Corporate Governance

Besides economic contributions, institutional investors also play an active role in improving corporate governance in the financial market. According to a research paper written by Stephen Bainbridge, a Professor of Business Law at UCLA, institutional investors have greater incentives to develop expertise in tracking and monitoring their investments due to large monetary commitments when compared to individual investors. This practice has encouraged public firms to adhere to the principles of good corporate governance for the operation of companies of various sizes.

In addition, institutional investors holding a large portion of shares can have more power to hold the management accountable for actions that undermine shareholder welfare. With a huge portion of shares and voting rights in the company, institutional investors are able to make constructive adjustments in the board’s composition when the company’s performance diminishes.

In other words, institutional investors provide not only funds but also practical recommendations, networks, and support, which can be valuable to the companies that they invest in.

Institutional Investors Compliance

Advantages of Institutional Investors

1) Lower Fees

In most cases, institutional investors tend to trade on high-volume shares and only engage in large transactions, i.e., block trades of 10,000 shares or more with a significant amount of capital. Because of their large size and massive purchasing power, it enables them to negotiate better basis point fees for each transaction and the terms on their investment. Fees such as marketing or distribution expense ratios are also not charged to institutional traders.

2) Access to Securities

Institutional investors are able to gain access to many exclusive investment opportunities that individual investors do not. These transactions typically require large minimum buy-ins like commercial real estate, currencies, and future contracts.

Other transactions such as IPOs, forwards, and swaps are restricted because of the complexity and high-risk nature of the deals. Institutional traders are deemed to have the knowledge, experience, and ability to guard themselves against the risks. For these reasons, they may be exempted from certain regulations. In the US, institutional investors are entitled to buy private placements under Rule 506 of Regulation D as accredited investors.
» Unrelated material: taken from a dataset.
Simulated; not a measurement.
{"formula": "KBiW2O8", "space_group": "C2/c", "property": "lattice thermal conductivity", "of": {"temperature_K": 300}, "method": {"name": "the phonons' Boltzmann equation with three-phonon, four-phonon and isotope scattering, and wave-like tunnelling between branches, on forces from r²SCAN", "program": "The DFT code, phono3py 4.13 and FourPhonon 1.3, with our own scripts for the force constants", "known_error": "In our test of r²SCAN near 300 K on 44 crystals that are bonded in three dimensions, it lay typically 13% above single crystals' measured values and 50% above polycrystals', and one in ten was off by a factor of 2."}, "notes": ["The crystal is taken as perfectly ordered, and any mixing of its elements on one kind of site, as in a solid solution, would usually lower the conductivity, and greatly if their masses differ widely.", "The conductivity is a mean over directions, for the perfect lattice as it is at 0 K, whether or not that survives to this temperature.", "The force constants were fitted to the forces in 70 randomly displaced supercells, with Born charges found by perturbation theory with r²SCAN.", "The strongest bonds set the cubic forces' share, which says little of a loosely held atom.", "The carriers' medians are weighted by the heat that each mode carries, and that of the free path needn't be the product of the other two. These medians follow whichever modes still carry the heat, so more scattering can raise them.", "Branches are counted from the lowest at each wavevector.", "The phonons' mesh has 250 wavevectors, and a listed mode's share of the heat is that of all its equivalent wavevectors together. The modes nearest Γ also stand for the longer waves that the mesh misses, so their shares, and those of the lowest frequencies, depend on the mesh.", "Tunnelling between branches is in the conductivity, and is left out of the shares of the heat and of the medians.", "Wavevectors q are in the reciprocal axes of the conventional cell. After ≡ comes the shortest equivalent one.", "The vibrations are calculated without spin–orbit coupling, which can shift them with such heavy atoms.", "The remaining notes are on the crystal's structure and ground state.", "With spin–orbit coupling a gap in r²SCAN is usually too narrow, so it needn't be nearer the real one than the gap without."], "values": {"conductivity_W_per_m_K": 1.5, "conductivity_by_axis_W_per_m_K": {"a": 1.5, "b": 1.1, "c": 1.8}, "principal_conductivities_W_per_m_K": [1.1, 1.5, 1.9], "isotopically_pure_conductivity_W_per_m_K": 1.5, "conductivity_in_100_nm_grains_W_per_m_K": 1.4, "conductivity_by_axis_within_one_100_nm_grain_W_per_m_K": {"a": 1.4, "b": 0.98, "c": 1.8}, "frequency_below_which_heat_is_carried_in_100_nm_grains_cm-1": {"50%": 71, "90%": 438}, "percent_of_heat_by_the_lowest_three_branches_in_100_nm_grains": 45, "lattice_thermal_diffusivity_mm2_per_s": 0.63, "isochoric_heat_capacity_MJ_per_m3_K": 2.32, "heat_carriers": {"median_free_path_nm": 3.1, "median_speed_km_per_s": 1.8, "median_lifetime_ps": 2.4, "percent_of_heat_capacity_that_carries_half_the_heat": 3.4}, "frequency_below_which_heat_is_carried_cm-1": {"50%": 59, "90%": 415}, "percent_of_heat_by_frequency_cm-1": {"0 to 100": 61, "100 to 200": 12, "200 to 300": 8, "300 to 400": 9, "400 to 500": 2, "500 to 600": 2, "600 to 700": 2, "over 700": 5}, "percent_of_heat_by_branch": {"1": 15, "2": 20, "3": 15, "4": 2, "5": 2, "6": 2, "7 to 72": 44}, "modes_that_carry_the_most_heat": [{"branch": 3, "at": "q = (1/5, 0, 0)", "equivalent_wavevectors": 2, "frequency_cm-1": 37, "speed_km_per_s": 4.4, "lifetime_ps": 8.6, "percent_of_heat": 3.0}, {"branch": 3, "at": "q = (0, 1/5, 0)", "equivalent_wavevectors": 2, "frequency_cm-1": 27, "speed_km_per_s": 4.2, "lifetime_ps": 11, "percent_of_heat": 2.5}, {"branch": 3, "at": "q = (1/5, 1/5, 0)", "equivalent_wavevectors": 4, "frequency_cm-1": 43, "speed_km_per_s": 3.8, "lifetime_ps": 4.9, "percent_of_heat": 2.1}, {"branch": 2, "at": "q = (1/5, 1/5, 0)", "equivalent_wavevectors": 4, "frequency_cm-1": 22, "speed_km_per_s": 2.0, "lifetime_ps": 16, "percent_of_heat": 2.0}, {"branch": 3, "at": "q = (1/5, 0, −1/5)", "equivalent_wavevectors": 2, "frequency_cm-1": 37, "speed_km_per_s": 4.1, "lifetime_ps": 4.7, "percent_of_heat": 1.6}, {"branch": 2, "at": "q = (1/5, 1/5, −1/5)", "equivalent_wavevectors": 4, "frequency_cm-1": 25, "speed_km_per_s": 2.2, "lifetime_ps": 8.9, "percent_of_heat": 1.4}, {"branch": 3, "at": "q = (1/5, 1/5, −1/5)", "equivalent_wavevectors": 4, "frequency_cm-1": 44, "speed_km_per_s": 3.5, "lifetime_ps": 3.4, "percent_of_heat": 1.3}, {"branch": 1, "at": "q = (1/5, 1/5, 0)", "equivalent_wavevectors": 4, "frequency_cm-1": 21, "speed_km_per_s": 2.3, "lifetime_ps": 7.8, "percent_of_heat": 1.2}], "heat_capacity_weighted_anharmonic_linewidth_percent_of_frequency": 3.3, "cubic_forces_at_classical_thermal_displacements_percent_of_harmonic": 15, "four_phonon_percent_of_heat_carrying_phonons_scattering": 13, "tunnelling_percent_of_conductivity": 27}, "structure": {"cell": {"a": 10.845, "b": 10.626, "c": 7.624, "beta": 131.11}, "sites": [["K", "4e", 0, 0.2053, 0.25], ["Bi", "4e", 0, 0.777, 0.25], ["W", "8f", 0.1945, 0.5007, 0.7342], ["O", "8f", 0.0214, 0.3941, 0.9741], ["O", "8f", 0.1301, 0.0817, 0.6863], ["O", "8f", 0.1903, 0.4308, 0.4432], ["O", "8f", 0.2244, 0.1547, 0.1341]], "relaxed_in": "r²SCAN", "starting_structure": "a calculated one from the Materials Project"}, "ground_state": {"method": "r²SCAN", "program": "dft", "energy_above_hull_meV_per_atom": 0, "magnetic_order": "none"}, "notes_on_the_results": {"notes": ["The direction of the lowest principal value lies along b.", "The conductivity would be 12% higher without four-phonon scattering, and unchanged in the relaxation-time approximation.", "Our own correction for the longest sound waves, which phono3py's mesh samples poorly, gives 8% of the conductivity.", "The grains' walls are taken to scatter every phonon. The conductivity in grains includes 0.40 W/(m K) of tunnelling, which was calculated again with the walls' scattering added to the modes' widths. The values by axis within one grain include tunnelling.", "Tunnelling isn't calculated again for the mean values without four-phonon scattering and with one isotope of each element, but is held at 0.40 W/(m K).", "By the fitted force constants, the lowest optical mode at Γ is 55 cm⁻¹, moving the atoms mostly along a, with 77% of its kinetic energy on Bi and 10% on W; and the lowest mode of the waves that double the cell, at the zone-boundary point q = (1, 0, 0) ≡ (0, 1, 0), is 29 cm⁻¹, moving the atoms mostly along a, with 49% of its kinetic energy on W, 35% on Bi and 15% on O. Under 40 cm⁻¹ the fit can be off by tens of cm⁻¹, and can hide a weak instability. A mode can be low because its atoms are heavy, so these shares needn't show which atom is held most loosely.", "A separate calculation of its harmonic spectrum, by frozen waves, found no imaginary mode at its own wavevectors.", "The remaining notes are on the crystal's structure and ground state.", "Without spin–orbit coupling, a wide gap in r²SCAN of an oxide of Bi is typically within about 10% of the measured edge of absorption."]}, "run_times": {"this_property": ["Drawing of randomly displaced supercells: 2 s on 4 vCPUs (AMD EPYC).", "r²SCAN single point, 74 runs: from 9 s (72 atoms, 4 k-points) to 30 s (120 atoms, 6 k-points) on 16 vCPUs (AMD EPYC), summing to 19 min.", "r²SCAN DFPT permittivity and Born charges with their ground state (24 atoms, 3×3×3 k-mesh, further k-points of its own for the field's response): 22 s on 16 vCPUs (AMD EPYC).", "phono3py and FourPhonon, phonon Boltzmann transport with three-phonon scattering and randomly sampled four-phonon processes, after a fit of force constants to given forces (24 atoms, 250 three-phonon q-points): 6.9 min on 16 vCPUs (AMD EPYC).", "Together these used 6.9 vCPU-hours."]}}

This has allowed Institutional investors to obtain better investment prospects and achieve better-than-average market returns.

3) Resources and Professional Guidance

Small Investors Don't Always Choose Well

Managers who manage institutional funds are generally experts specialised in financial investment. These experienced managers are less prone to emotions such as greed and fear when compared to retail investors. Such emotions are one of the top reasons retail investors lose money. Moreover, institutional investors are also better equipped with various analytical tools and advanced technology, allowing them to make a more accurate financial analysis when reviewing investment options.

Conclusion

To sum up, institutional investors are large organisations that invest money on behalf of a pool of investors. There are many different types of institutional investors in the market. They tend to differ in terms of the amount of control, the level of risk tolerance, the level of liquidity, and the participation in the entity.

Institutional investors are vital to the capital markets. They exert great influence and considerable impacts on all asset classes and markets. They are also known to improve corporate governance and information transparency in the corporate world.

Since institutional investors often take part in large transactions, they may enjoy preferential treatments and lower acquisition fees when purchasing securities in the primary financial market. As a result, they are able to achieve better returns for their investments compared to retail investors.